The team recently began shipping pigment to Gamblin Artist’s Oil Colors, a wholesale paint manufacturer in Portland, Oregon. The company says it tested the products and found them to be as safe as other pigments made from iron oxide. This spring, Gamblin will start selling oil paints from Sunday Creek pigments nationwide.
“By processing it in a way that we can now sell it, we’ve totally flipped the perspective,” said Michelle Shively, who oversees efforts to clean up Sunday Creek for Rural Action. “We’ve created a valuable commodity out of the waste product.”
In December, the Ohio Department of Natural Resources awarded the partners $3.5 million to start building a full-scale water treatment plant in nearby Millfield, a short drive south of Corning. A 23-square-mile network of abandoned mines sits beneath Millfield, spewing 7,000 pounds of iron into Sunday Creek every day. Once completed, the new plant could produce up to 2 million pounds of iron oxide pigments a year and restore the creek to health, Riefler said. He expects to have it up and running as soon as next year.
Across the country, tens of thousands of abandoned mines from the 19th and early 20th centuries remain. Old coal sites can collapse, cause landslides, clog streams, or release hazardous gases. Federal agencies say it’s hard to know precisely how many sites exist or where, since old mines weren’t adequately tracked. New problems constantly emerge; after heavy rains, underground mines sometimes flood and burst open.
“The challenge facing the nation today is a costly, sometimes unpredictable problem that could threaten the health, safety, or lives of people in or near coal field communities,” said Sara Eckert, a spokesperson for the Office of Surface Mining Reclamation and Enforcement, in the U.S. Department of Interior.

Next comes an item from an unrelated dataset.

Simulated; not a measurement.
{"formula": "Hf2RuAu", "space_group": "P4/mmm", "property": "orbital make-up of the electronic states", "method": {"name": "r²SCAN, with Löwdin's projections of the states", "program": "our DFT code", "known_error": "In our tests on 61 crystals, our DFT code and VASP agreed within 0.05 eV on a centre and 1 point on a share nine times in ten, but another choice of orbitals often changes a share by 10 to 60% of itself, and typically moves a centre by 0.1 eV, or by 0.3 for an early metal's d and 0.7 for a metal's p."}, "notes": ["Our DFT code projects the states on free atoms' orbitals, made orthogonal by Löwdin's method, and our own script averages over energy, so counts and shares are approximate.", "A shell's centre is the mean energy of the middle 80% of its filled states, over all its element's atoms, and its marks are the means around their 10% and 90% points. Its count includes its share of the bonds, so a formally empty shell has one too.", "Energies are from the Fermi level, and states are counted down to −12 eV, or −17 for Hf 5d. A shell may have gaps between its marks, so its centre is a mean and needn't be a level. Weight in a distant band can pull a mark far out, and the centre too.", "Densities of states are of both spins, and are converged to about 5%, except beside narrow peaks and in dips. Those at the Fermi level are averaged over about 0.1 eV, so beside a steep edge they take in its tail.", "The rest of the states lies in shells that aren't named, such as most elements' outer s, or in no orbital, as between the atoms. Most metals' empty p shells aren't projected on, so their neighbours' counts and shares take in part of that weight.", "These states are calculated without spin–orbit coupling, which would split Au 5d and Hf 5d."], "values": {"filled_shells": {"Hf 5d": {"electrons_per_atom": 3.0, "centre_eV": -2.91, "lower_mark_eV": -5.9, "upper_mark_eV": -0.4}, "Ru 4d": {"electrons_per_atom": 7.4, "centre_eV": -3.0, "lower_mark_eV": -4.4, "upper_mark_eV": -1.7}, "Au 5d": {"electrons_per_atom": 9.5, "centre_eV": -5.43, "lower_mark_eV": -6.4, "upper_mark_eV": -3.7}}, "states_at_the_fermi_level_per_eV_per_atom": 0.61, "mean_states_per_eV_per_atom_in_ranges_from_the_fermi_level": {"−1.5 to 0 eV": 0.48, "−0.3 to 0 eV": 0.64, "0 to 0.3 eV": 0.6, "0 to 1.5 eV": 0.88}, "shares_at_the_fermi_level_percent": {"Hf 5d": 66, "Ru 4d": 11, "Au 5d": 6, "the rest": 17}, "states_at_the_fermi_level_per_eV_per_atom_of_its_element": {"Hf 5d": 0.81, "Ru 4d": 0.28, "Au 5d": 0.13}}, "structure": {"cell": {"a": 3.208, "c": 7.065}, "sites": [["Hf", "2g", 0, 0, 0.232], ["Ru", "1c", 0.5, 0.5, 0], ["Au", "1d", 0.5, 0.5, 0.5]], "relaxed_in": "r²SCAN", "starting_structure": "a calculated one from the Alexandria database"}, "ground_state": {"method": "r²SCAN", "program": "our DFT code", "energy_above_hull_meV_per_atom": 101, "magnetic_order": "none"}, "notes_on_the_results": {"notes": ["Within 1.5 eV of the Fermi level the density of states, per eV and atom and averaged over about 0.1 eV, is highest (1.38) at +0.90 eV. Within 1.5 eV of the Fermi level it is lowest (0.29) at −1.35 eV."]}, "run_times": {"this_property": ["Our DFT code, r²SCAN single point with density of states (4 atoms, 605 k-points, 4,000-point k-mesh for the density of states): 45 s on 4 vCPUs (Intel Xeon)."]}}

States are responsible for dealing with abandoned mines, and they rely primarily on federal funding to address the many public health and safety concerns those sites pose. Their to-do lists remain long. As of September 2018, states had identified an estimated $10.1 billion worth of projects that still need funding, according to a national inventory.
Ohio has invested more than $30 million since the mid-1990s to treat acid mine drainage, yet pollution persists in dozens of sections of watersheds, according to the Ohio Department of Natural Resources. The agency operates over 40 acid mine drainage treatment systems in the state, the majority of which use artificial wetlands, settling ponds, and other passive methods to clean the water.
None are quite like the Sunday Creek project. Riefler said the water treatment plant initially “limped along” with little research funding. That changed after Sabraw joined the effort in 2009. The artist improved the quality of the paint pigments and drew attention to the project through his artwork. In his paintings, colors from Sunday Creek pollution swirl and shimmer on aluminum panels, conveying “the psychological and emotional ties that we all have to nature,” Sabraw said.
The team also raised money through Kickstarter, which netted more than $33,000 in April 2018. To support the campaign, the art company Gamblin made 500 tubes of “iron violet” oil paint from the pigment for the team to sell.
Now, with a full-scale plant in the works, the partners are looking to push their products beyond the art world. Shively said their goal is to sell enough iron oxide pigments — for use in house paints, industrial coatings, and construction materials — to cover long-term operation and maintenance costs at the Millfield plant. They also hope to replicate the project across Appalachian Ohio, one of the poorest parts of the state.
Companies in neighboring Pennsylvania have been successful at funding cleanup costs by selling products made with pollution. Environ Oxide and Clean Creek market earth-tone pigments from recovered iron oxide for house paints and pottery glazes. Those projects use iron that already entered rivers and wetlands. The Sunday Creek plant is the first to make pigments from iron captured at the source, Riefler said.
Rural Action, the Ohio nonprofit teaming up with Riefler and Sabraw, has launched a for-profit business to manage the next phase of the project. Even with the $3.5 million state grant, the team will need to raise another $4 million to complete the full-scale water treatment facility in Millfield. Shively said it could eventually employ up to six people, a boost to the tiny town’s tax base. A cleaner Sunday Creek might also mean that locals can return to fishing and swimming in waters now tarnished by Day-Glo pollution.
“Having a clean stream that doesn’t run orange through your community can make you feel better about the place you live,” Shively said.